- [Exercise brief]
Pick every line out of the entries below that holds the string "Experimentally", and report them.
= = = = = = =
Computed values

With r²SCAN, we obtain for bcc Ti a computed bandgap energy of 0.0 eV. Measurements on Ti (Im-3m) find a band gap of 0 eV (β (bcc), metallic, no gap).

With LDA, we obtain for chalcopyrite ZnSnP2 a computed bandgap energy of 0.7 eV. Measurements on it find a band gap of 1.66 eV (chalcopyrite, at Γ).

Calculations on Zr2Mn2Zn6CuHg (R3m, No. 160) (1:1 superlattice) with PBEsol yield a computed bandgap energy of 0.0 eV.

Calculations on PdCuTe2Se2 (P2, No. 3) (2:2 superlattice) with HSE06 yield a computed bandgap energy of 0.0 eV.

With PBE0-1/3, we obtain for rutile SnO2 (P4_2/mnm, No. 136) a computed bandgap energy of 4.4 eV. In experiments on SnO2 (P42/mnm), the band gap is 3.64 eV.

Calculations on Mn2CoNiSi2 (Pmc2_1, No. 26) (1:1 superlattice) with HSE06 yield a computed bandgap energy of 0.0 eV.

With PBEsol, we obtain for MgSnO3 (Cmcm, No. 63) a computed bandgap energy of 2.0 eV. Experimentally, MgSnO3 (phase not stated) has an optical gap of 3.38 eV (film, direct allowed, spray-deposited from 1:1 Mg:Sn solution, annealed at 500 C, Tauc plot).

With HISS, we obtain for Pb2SeS (P4/nmm, No. 129) (2:2 superlattice) a computed bandgap energy of 0.9 eV. In the lab, PbS0.5Se0.5 (alloy, Fm-3m) shows a band gap of 0.33 eV (300 K).

With HSE06, we obtain for tetragonal GeAs a computed bandgap energy of 0.0 eV. In experiments on GeAs (monoclinic layered, C2/m), the band gap is 0.8 eV (single crystal, 77 K, scanning tunnelling spectroscopy).

With MS0, we obtain for Rh2Cu3Ni3 (Pmmm, No. 47) (1:1 superlattice) a computed bandgap energy of 0.0 eV.

With r²SCAN, we obtain for PtGe2 (Pnnm, No. 58) a computed bandgap energy of 0.0 eV. Measurements on PtGe2 (Pnnm) find a band gap of 0 eV (metallic, no gap).

With SCAN0, we obtain for Ge4SPoTe2 (Fmm2, No. 42) (remark: doubtful) a computed bandgap energy of 1.1 eV.

Calculations on Ti3Sn (Cmcm) with HSE06 yield a computed bandgap energy of 0.0 eV.

With r²SCAN, we obtain for Mg2TiVIr2Zn2 (Pmn2_1, No. 31) (2:2 superlattice) a computed bandgap energy of 0.0 eV.

Calculations on MgCdSe2 (C2/m) with HSE06 yield a computed bandgap energy of 1.1 eV.

Calculations on BaCaHg2Ge2 (P-6m2, No. 187) (2:2 superlattice) with r²SCAN yield a computed bandgap energy of 0.0 eV.

Calculations on AgGa3P2Se2 (P-4m2, No. 115) with ωB97X yield a computed bandgap energy of 6.1 eV.

Calculations on NaCuClI (P3m1) with HSE06 yield a computed bandgap energy of 3.0 eV.

With ωB97X, we obtain for PbMgSnSe3 (P3m1, No. 156) a computed bandgap energy of 4.4 eV.

Calculations on Ba2Ca2SeSTe2 (Pm, No. 6) (1:1 superlattice) with sX-LDA yield a computed bandgap energy of 1.8 eV.

Calculations on chalcopyrite CuInSe2 (I-42d) with r²SCAN0 yield a computed bandgap energy of 1.6 eV. In the lab, CuInSe2 (I-42d) shows a band gap of 1.02 eV (chalcopyrite, 300 K).

With HISS+SOC, we obtain for a sheet of PbAt2 (parallel bilayer, At-on-Pb stacking) a computed bandgap energy of 1.2 eV.

With LDA, we obtain for cubic perovskite YAlO3 (Pm-3m) a computed bandgap energy of 2.8 eV.

With HSE06, we obtain for BaNiS3 (P6_3/mmc, No. 194) (remark: doubtful) a computed bandgap energy of 0.7 eV.

Calculations on Hf2Fe2Ir2AlGa (P-4m2, No. 115) (1:1 superlattice) with LAK yield a computed bandgap energy of 0.6 eV.

With HSE06+D3(BJ), we obtain for a sheet of SnHgSe2 a computed bandgap energy of 0.9 eV.

Calculations on NaLiTa2O6 (R3, No. 146) (1:1 superlattice) with SCAN yield a computed bandgap energy of 4.1 eV.

Calculations on KHSO3 (P-1, No. 2) with B3LYP yield a computed bandgap energy of 6.8 eV.

Calculations on ScNi4Zn (F-43m, No. 216) with PBEsol+DMFT yield a computed bandgap energy of 0.0 eV.

Calculations on CV2 (P-3m1, No. 164) with PBEsol yield a computed bandgap energy of 0.0 eV. Experimentally, VC0.5 (alloy, orthorhombic, Pbcn) has a band gap of 0 eV (a metal, no gap).

With r²SCAN, we obtain for PbGe5 (P2_1/m, No. 11) a computed bandgap energy of 0.0 eV.

With HSE06, we obtain for GdTaO4 (P2/c) a computed bandgap energy of 5.5 eV.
= = = = = = =
- [Reply]
With PBEsol, we obtain for MgSnO3 (Cmcm, No. 63) a computed bandgap energy of 2.0 eV. Experimentally, MgSnO3 (phase not stated) has an optical gap of 3.38 eV (film, direct allowed, spray-deposited from 1:1 Mg:Sn solution, annealed at 500 C, Tauc plot).
Calculations on CV2 (P-3m1, No. 164) with PBEsol yield a computed bandgap energy of 0.0 eV. Experimentally, VC0.5 (alloy, orthorhombic, Pbcn) has a band gap of 0 eV (a metal, no gap).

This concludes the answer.